The low-down on higher fees

A subcommittee of the Board of Trustees meeting next week will likely support two proposals for fee hikes that would increase student fees by $2.10 per credit hour, beginning Fall 2008.

The two proposals – one for a 75-cent increase in transportation fees and the other for a $1.35 increase in student access fees – mark a significantly higher spike than the fee bumps approved in the last five years, and come bundled with expectations that students’ tuition will also increase.

Since the 2002-2003 academic year, student access fees – a health fee, activity and service fee, and athletic fee – have gone up by an amount close to this year’s $1.35 increase, the most allowed by state law. But the transportation fee, which pays for the Bull Runner bus service, has remained a flat $2 per credit hour since the 2002-2003 school year.

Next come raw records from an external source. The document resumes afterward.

With HSE06 ΔSCF on r²SCAN+rVV10 geometries, we obtain for a surface Al atom (bonded to 3 O, and to Cl of the adsorbate; 0.2 Å below the adsorbate-free surface's top heavy atom) beside reacted SiCl4 (split into Cl2Si (on O) and 2 × Cl (on Al)) on clean amorphous Al<sub>2</sub>O<sub>3</sub> surface (coverage = 0.90/nm2) (remark: its lab check passed, but had no case like this; one small patch, and a learned potential made the glass; other products may be lower) a core-level Al 2p3/2 binding-energy shift (relative to the substrate's own line) of 0.63 eV. With PBEsol ΔSCF on r²SCAN+rVV10 geometries, we obtain for a surface Al atom (bonded to 6 Ru and 3 Al, and to S of the adsorbate; 0.1 Å above the adsorbate-free surface's top heavy atom) beside intact adsorbed SOCl2 on bare RuAl(110) (coverage 1.00 per nm²) (remark: its lab check passed, but had no case like this; partly dissociated, with a bond stretched by over 18%; at best metastable, as a reacted form is lower) a core-level Al 2p3/2 binding-energy shift (relative to the substrate's own line) of 0.42 eV. Calculations on an Al atom (in CH3Al; bonded to C, and to 3 N of the surface) of the adsorbed product of the step N-H* + N-AlMe2* → (N)2AlMe* + CH4 (earlier: AlMe3 monomer binds at N-H and loses Me as CH4) on AlN(10-10) slab with each top Al terminated by a single NH<sub>2</sub> and each top N by a single H (coverage = 1.08/nm2) with r²SCAN ΔSCF on r²SCAN+rVV10 geometries (remark: its lab check passed, but had no case like this; the product may have lower forms) yield a core-level Al 2p3/2 binding-energy shift (relative to the substrate's own line) of 0.14 eV, an initial-state part of the Al 2p3/2 shift (relative to the substrate's own line) of -0.19 eV and a final-state (screening) part of the Al 2p3/2 shift (relative to the substrate's own line) of 0.33 eV. With r²SCAN ΔSCF on r²SCAN+rVV10 geometries, we obtain for a surface Al atom (bonded to 6 Ni and 4 Al, and to Br of the adsorbate; level with the adsorbate-free surface's top heavy atom) beside adsorbed atomic Br on bare NiAl (110) substrate (coverage = 1.08/nm2) (remark: its lab check passed, but had no case like this) a core-level Al 2p3/2 binding-energy shift (relative to the substrate's own line) of 0.39 eV, an initial-state part of the Al 2p3/2 shift (relative to the substrate's own line) of 0.54 eV and a final-state (screening) part of the Al 2p3/2 shift (relative to the substrate's own line) of -0.15 eV.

Calculated properties

r²SCAN+rVV10 run on cubic Lu₂Si₂O₇ (lutetium disilicate) (Fd3̄m, no. 227) finished: orientationally averaged effective hole mass (harmonic average) = 1.338 m_e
Simulation summary

formula, symmetry, method, mean atomic volume [A^3/atom]
Fe2CoGe, C2/m, DFT-HSE06, 12.8
monoclinic Li₂TeI₄Br₂, C2, r²SCAN+D3(BJ), 33.1
tetragonal ordered Sn₀.₂Si₀.₈C, I4̄, DFT-r2SCAN, 11.3
cubic Mn₄Rh₄BiSb₃, P4̄3m, PET-OMat-S (machine-learned potential), 19.4
Hg2SnGeP4, I-4, mBEEF, 23.8
TaVSn, Imma, r²SCAN+D3(BJ), 17.2
CaSc2Ru, P4/mmm, DFT-HSE06, 24.1
monoclinic CaCdZnO₃, P2₁/m, DFT-PBEsol, 11.9
monoclinic HgIn₂Se₂Te₂, C2, PET-OMat-S (machine-learned potential), 34.1
trigonal WReS₃Te, P3m1, HSE06+D3(BJ), 17.8
SrCdO2, P4/mmm, DFT-HSE06, 15.0
cubic CuInGe, F4̄3m, DFT-r2SCAN, 19.9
Q: What does GGA-PBEsol give for Mg2Cd5STe6 (Cm) (-1% uniaxial strain along [010])?
A: The electron effective mass is 0.10 mₑ.

Q: What does MACE-MPA-0 (machine-learned potential) give for CrGaF6 (P-3)?
A: The G_VRH is 46.86 GPa, the VRH-averaged elastic modulus E is 98.75 GPa, the frequency of the highest optical mode at Γ in the computed cell is 630.5 1/cm, the energy difference ΔE with respect to the R-3 ordered configuration is 1.283 meV/atom, the VRH Poisson's ratio is 0.054 and the aggregate compressional wave velocity VP is 5.101 km s⁻¹.

Task: estimate the GGA-PBEsol result for chalcopyrite silver gallium telluride (remark: doubtful: the gap is so narrow that the bands may be inverted).
Answer: electron effective mass 0.03 mₑ

Task: estimate the GGA-PBEsol result for calcium carbide (I4/mmm) (+4.5% biaxial strain in the (001) plane, other dimensions held).
Answer: electron effective mass 0.46 mₑ

Q: What does vdW-DF2 give for ReMo3SSe7 (Pm)?
A: The atomic volume is 23.1 Å³ per atom.

Task: estimate the vdW-DF2 result for Cd2Sn2ZnSe5 (R3m) (at 3 GPa).
Answer: atomic volume 25.6 Å³ per atom

Q: What does r²SCAN give for Ti5Mg2 (C2/m) (+0.75% uniaxial strain along [010])?
A: The near-Fermi-level density of states (DOS, window half-width ≈ 0.2 eV) is 1.232 states/eV per atom, the energy difference ΔE with respect to the unstrained lattice is 0.077 meV/atom and the σ_uniaxial (tensile > 0) is 0.412 GPa.

Q: What does GGA-PBEsol give for Hf3VN (Pm-3m)?
A: The formation enthalpy is -0.70 eV atom⁻¹.

Task: estimate the HSE result for KLuO2 (P63/mmc) (at 10 GPa).
Answer: length of lattice vector a 3.305 Å, c-axis lattice parameter 11.96 Å, D_calc 7.227 g cm⁻³, ⟨dNN⟩ 2.332 Å, shortest center-to-vertex distance in the K coordination polyhedron 2.656 Å and d_max from K to its first coordination shell 2.656 Å

Q: What does r²SCAN give for Na3CrH6 (C2/m)?
A: The atomic volume is 11.2 Å³ per atom.

Q: What does MACE-MPA-0 (machine-learned potential) give for HfNbW2Si2 (Amm2)?
A: The min. optical phonon freq. at Γ (imag. as negative) is 38.14 1/cm.

Q: What does GGA-PBEsol give for Heusler Co2FeSi (+1.5% uniaxial strain along [111])?
A: The orbital part of the moment on the most strongly magnetic element is 0.069 Bohr magnetons, the energy difference ΔE with respect to the unstrained lattice is 2.492 meV/atom and the σ_uniaxial (tensile > 0) is 5.031 GPa.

First-principles data

compound  system  method  remark  segregation energy at the most stable site, relative to a substitutional site in bulk Mo (negative = favorable segregation) [eV]
F at the bcc-Mo Σ17 (530)[001] symmetric tilt grain boundary  areal solute density 1/0.87 nm⁻²  r2SCAN  this method missed its lab check  -2.38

For students on the Tampa campus, the activity and service fee that funds Student Government would go up 37 cents to $8.79 per credit hour, the health fee would stay the same at $7.91 per credit hour and the athletic fee would jump 98 cents, to $11.50 per credit hour.

For a student taking 15 credit hours, the fee increases would amount to an extra $31.50 per semester.

“You try to fight for lower student fees and put the student’s interest first, but you can only do so much,” student body President Garin Flowers said. “It’s a situation where you have a lot of different entities on campus with their hand out and so the fees pretty much have to go up every year.”

With Tampa students expected to enroll for close to one million credit hours next semester, the activity and service fee hike would generate an additional $370,000, and the athletic fee an extra $980,000.

The athletic fee would fund a study to determine whether renovation or rebuilding is the best plan to upgrade the Sun Dome. It would also cover losses in general admission ticket sales caused by a proposed expansion of the student section at Raymond James from 8,000 to 12,501 seats, and support the rise in the cost of providing athletic scholarships that would come with the expected tuition hikes.

The activity and service fee would pay for increased operating costs at the new Marshall Student Center and cover upgrades to Campus Recreation, including badly needed repairs to the indoor pool.

These fees will combine with a 5 percent statewide rise in tuition and an additional 5 percent tuition differential bump affecting only USF, the University of Florida and Florida State University – both already approved by Gov. Charlie Crist.

The full Board of Trustees will meet in December, and any fee hikes must first get the board members’ approval. They have fully approved the fee hikes recommended by the subcommittee the last two years.

When a series of fee committees first considered the proposals from representatives of Student Health Services, the Athletic Department and Student Government in early October, the students who sat on the committees bristled at what they called a rushed and haphazardly structured fee committee process.

Most of the pushback surrounded the decisions to switch from one super-committee that discussed all the fees to three committees that considered each individually. These committees proposed increases to the student health fee, activity and service fee and athletic fee that totaled $1.73, 38 cents more than the $1.35 cap imposed by state law.

Flowers said a meeting held Oct. 25 with President Judy Genshaft, Executive Vice President and Chief Financial Officer Carl Carlucci and Vice President of Student Affairs Jennifer Meningall had gone well and satisfied some of his concerns about the way the committee process is being conducted this year.

He said the proposal offered by him and other student leaders to bring the fee increase in line with the state cap – cutting the increase in the activity and service fee from 75 cents to 37 cents – was fully endorsed by the administrators present.

“We weren’t initially happy with the process, but the meeting went great and they were completely open to what we had to say,” Flowers said.

Meningall said that before the fees are considered next year, students and administrators will work together to create a mutually acceptable committee process.

“I don’t know how it will all turn out in the process, but my goal is that we document the agreed-upon process and follow that to the letter,” Meningall said.

James Lorello, a sophomore majoring in Religious Studies, had a mixed response to news about the potential fee increases.

“I don’t want to have to pay more money, but if it is going to help us win a National Championship and keep the Bull Runner going it needs to be done,” Lorello said. “I just don’t want these fees to continue to increase each year.”

Tony Dieppa, a senior majoring in Computer Science and Psychology, said he thought the size of the athletic fee increase was out of step with what the University’s priorities should be.

“The point of a university is purely academics,” Dieppa said. “If we focus more on athletics and forget the reason why we are here to begin with, we will quickly find ourselves behind in prestige compared to all other leading universities out there,” Dieppa said.